Making that happen can be as simple as finding one great accent piece that can make you "pop the basics" and stand out in a crowd. Kim Wilson, director of HR consulting and recruiting at the University of Richmond, encourages women to dig into their closets and update those classic essentials with a bit of color or an accent look. "You want to show off your great personality and smile. That's what gets your foot in the door," she said.
Do an inventory of your suits, separates, blouses, scarves, shoes, etc. Make any needed repairs that will not cost an arm and a leg and can be done immediately, such as reinforcing seams or putting new taps on heels ($1)! First impressions are critical.
You can blend separates with loose blazers or sweater sets, which will give you a polished look. Pop your wardrobe with color by adding in a fun sweater set or blouse with jewel tones like aqua, magenta or plum.
Great accessories, such as a multi-strand of pearls, can refresh any seasoned suit or separate ensemble. Shoes are super hot this spring, with all ranges of textures and heel sizes. A basic black pump always works, but instead of plain leather, think patent leather, which can be very reasonably priced and in a wide array of colors. Remember not to over-accessorize -- too much is always a fashion frown! Grab the latest fashion magazines or surf the web to identify the latest trends for this spring. Always be confident!
They never go out of style. A basic navy jacket, skirt and clean shoes and simple earrings are non-offensive to anyone. A solid navy or olive suit with a clean, crisp white shirt also works beautifully. You can jazz these things up later with heels, jewelry or wild ties, after you land the job, to reflect your personality. Also, for ladies, you can't beat a black skirt and white blouse with simple pearl studs.
It's actually very easy to find designer suits, skirts, pants and jackets at way below cost at a Ross or Marshall's. These are very well-made and will last for years. If you are interviewing, invest in 2 to 3 suits and several shirts/blouses and a good pair of black and brown shoes. You can mix and match, and continue building your wardrobe upon these basics when you are working. Everyone should have a staple of khaki or camel pants and/or skirt, black skirt/pants, 3 to 4 blouses/shirts that go with those, and a couple of coordinating jackets.
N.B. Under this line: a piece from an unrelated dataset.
{"summary": "The barriers were compared with published measurements on 249 pairs, whatever face was measured and with a pair's two barriers related by its measured gap, and were 0.45 eV off for electrons and 0.53 for holes (root mean square), with the largest misses on wide gaps. Their differences between two substrates under one metal beat predicting none, though for electrons only narrowly without the gaps of over 5 eV, but those between two metals on one substrate didn't: they were 0.44 eV off against 0.38, though 70% of those measured at 0.2 eV or more had the right sign. The works were compared with those of 62 pairs, mostly from liquid drops on ceramics or glass and then raised by 28% (the median by which the solid metals' calculated surface energies exceed their liquids' measured surface tensions), and were 0.76 J/m² too high on average, most of all on nitrides, SiC and diamond, and their differences were worse than predicting none (1.04 against 0.54 J/m²). The dipole is unchecked. Where two metals' barriers were calculated to differ by 0.65 eV or more, the measured difference was typically a third of that, so a ranking of metals is the calculation's, and may not hold in real contacts. The 25 electron barriers that were calculated at 0.6 eV or less, with 1.5 eV or more for holes, were 0.5 eV too low on average. About a fifth of the library was added after this comparison: most of its magnets, ordered alloys and semimetals, every crystal of over 24 atoms, and those with Pr, Nd or a noble gas. Eleven electron barriers with those metals, seven of them Cr's, were then 0.77 eV off, or 0.43 without Cr on BN, which was 2.2 eV too low. Three more were stopped unfinished.", "properties": {"electron barrier": {"bar": "missed, with an error in a change of substrate of 0.63 eV, against a bar of 0.40 and 1.31 for predicting no change", "least_change_taken_as_resolved": "0.65 eV"}, "hole barrier": {"bar": "missed, with an error in a change of substrate of 0.80 eV, against a bar of 0.40 and 1.71 for predicting no change", "least_change_taken_as_resolved": "0.8 eV"}}, "failed": {"a barrier's change between two metals on one substrate": "an error of 0.44 eV, against a bar of 0.40 and 0.38 for predicting no change", "work of separation": "an error in a change of 1.04 J/m², against a bar of 0.45 and 0.54 for predicting no change"}}, "known_limit": "Against measurements of liquid metals on crystals with a gap, this method's works of separation did worse than predicting no change. They are those of ideal, clean faces, and can be many times the measured ones, above all on diamond, SiC and nitrides. Our DFT code often warns that a k-mesh, which is shifted off Γ, lacks the crystal's symmetry. For 107 bulk crystals with that warning, the HSE06 gaps were within 0.1 eV of VASP's. Its effect on the slabs is untested.", "warnings": ["Nothing tests how far the two crystals would react in time, or whether this interface could be grown. Other faces, endings or oxygen contents can give very different values."], "caution": "Some of these results are doubtful; see the notes after them.", "substrate": {"formula": "BaO2", "space_group": "I4/mmm", "lattice_lengths_A": [3.79, 3.79, 6.813], "face": "(001)", "cells_in_the_ending": 1, "outer_planes_before_relaxing": "O, Ba at 0.7 Å, O at 1.5 Å", "on_the_relaxed_bare_face": "each element's outermost atom lies at a depth of 0.0 Å for O and 0.8 Å for Ba", "hse06_gap_eV": 3.86, "r2scan_rvv10_gap_without_spin_orbit_coupling_eV": 2.68, "spin_orbit_coupling_included": true, "bare_ionisation_energy_eV": 5.54, "bare_electron_affinity_eV": 1.68}, "film": {"formula": "HfRu", "space_group": "Pm-3m", "lattice_lengths_A": [3.219, 3.219, 3.219], "face": "(110)", "cells_in_the_ending": 1, "outer_planes_before_relaxing": "HfRu, HfRu at 2.3 Å", "on_the_relaxed_bare_face": "each element's outermost atom lies at a depth of 0.0 Å for Hf and 0.2 Å for Ru", "note": "The lattice lengths are the unstrained crystal's, and the bare levels the strained film's.", "bare_work_function_eV": 4.52}, "fit": "6 cells of HfRu(110) on 6 of BaO₂(001), with [1-12] along [100], in 86.2 Å² and 180 atoms; the film is strained by +2.0% and −3.9% in the plane and +0.7% along its normal", "values": {"electron_barrier_eV": 3.16, "hole_barrier_eV": 0.7, "work_of_separation_J_per_m2": 4.94, "shortest_distance_across_A": 1.99, "interface_dipole_eV": -0.32}, "standard_errors": {}, "definitions": {"electron_barrier_eV": "The substrate's conduction edge less the Fermi level.", "hole_barrier_eV": "The Fermi level less the substrate's valence edge.", "work_of_separation_J_per_m2": "The energy to part the interface into two relaxed slabs, with the film still strained.", "shortest_distance_across_A": "The shortest distance between an atom of the substrate and one of the film.", "interface_dipole_eV": "How far joining raises the film's levels against the substrate's, from where a common vacuum level puts them."}, "search": ["the learned potential PET-MAD, with D3's dispersion, relaxed 32 placings, and has a work of separation of 5.06 J/m² for this one", "BaO₂ ends, before relaxing and in one cell of its face, in O, Ba at 0.7 Å, O at 1.5 Å", "HfRu ends, before relaxing and in one cell of its face, in HfRu, HfRu at 2.3 Å"], "other_endings": [], "bonding": "shortest distance across 1.99 Å (Hf–O, the film's atom first); contacts within 1.17 times their covalent radii and 0.7 Å of both atoms' shortest: Hf–O 12.8 per nm² at 1.99–2.05 Å, Ru–O 8.1 per nm² at 2.11–2.17 Å", "structure": {"cell_A": [[7.581, 0.0, 0.0], [0.0, 11.371, 0.0], [0.0, 0.0, 46.08]], "symbols": "O Ba O O Ba O O Ba O O Ba O O Ba O O Ba O O Ba O O Ba O O Ba O O Ba O O Ba O O Ba O O Ba O O Ba O O Ba O O Ba O O Ba O O Ba O O Ba O O Ba O O Ba O O Ba O O Ba O O Ba O O Ba O O Ba O O Ba O O Ba O O Ba O O Ba O O Ba O O Ba O O Ba O O Ba O O Ba O O Ba O Hf Ru Hf Ru Hf Ru Hf Ru Hf Ru Hf Ru Hf Ru Hf Ru Hf Ru Hf Ru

Take a long look at your wardrobe, including clothes from previous jobs. On average, we don't wear 25 percent of the clothes in our closets, which leaves you with significant swapping ammo. You can organize a swap party with local friends and encourage they bring office attire they no longer wear. Have a friend who recently quit her 9-to-5 job to teach pre-school? Hit her up for some job-appropriate clothing. If you're strapped for time, thredUP allows you to swap clothes from the comfort of your own home.
Once you've exhausted swappable resources, head out into the "real world" with your frugal helmet intact. Consignment, thrift and resale shops are great for finding discounted gems perfect for your new gig. Spend time sorting through racks and be sure to ask when new inventory is displayed so you can get first pick!
Rather than buying new outfits, spend less money updating your wardrobe with accessories. Scarves, belts, necklaces and hats can all refresh your look and your mentality for day one. Head to inexpensive accessory stores to change up your style year to year.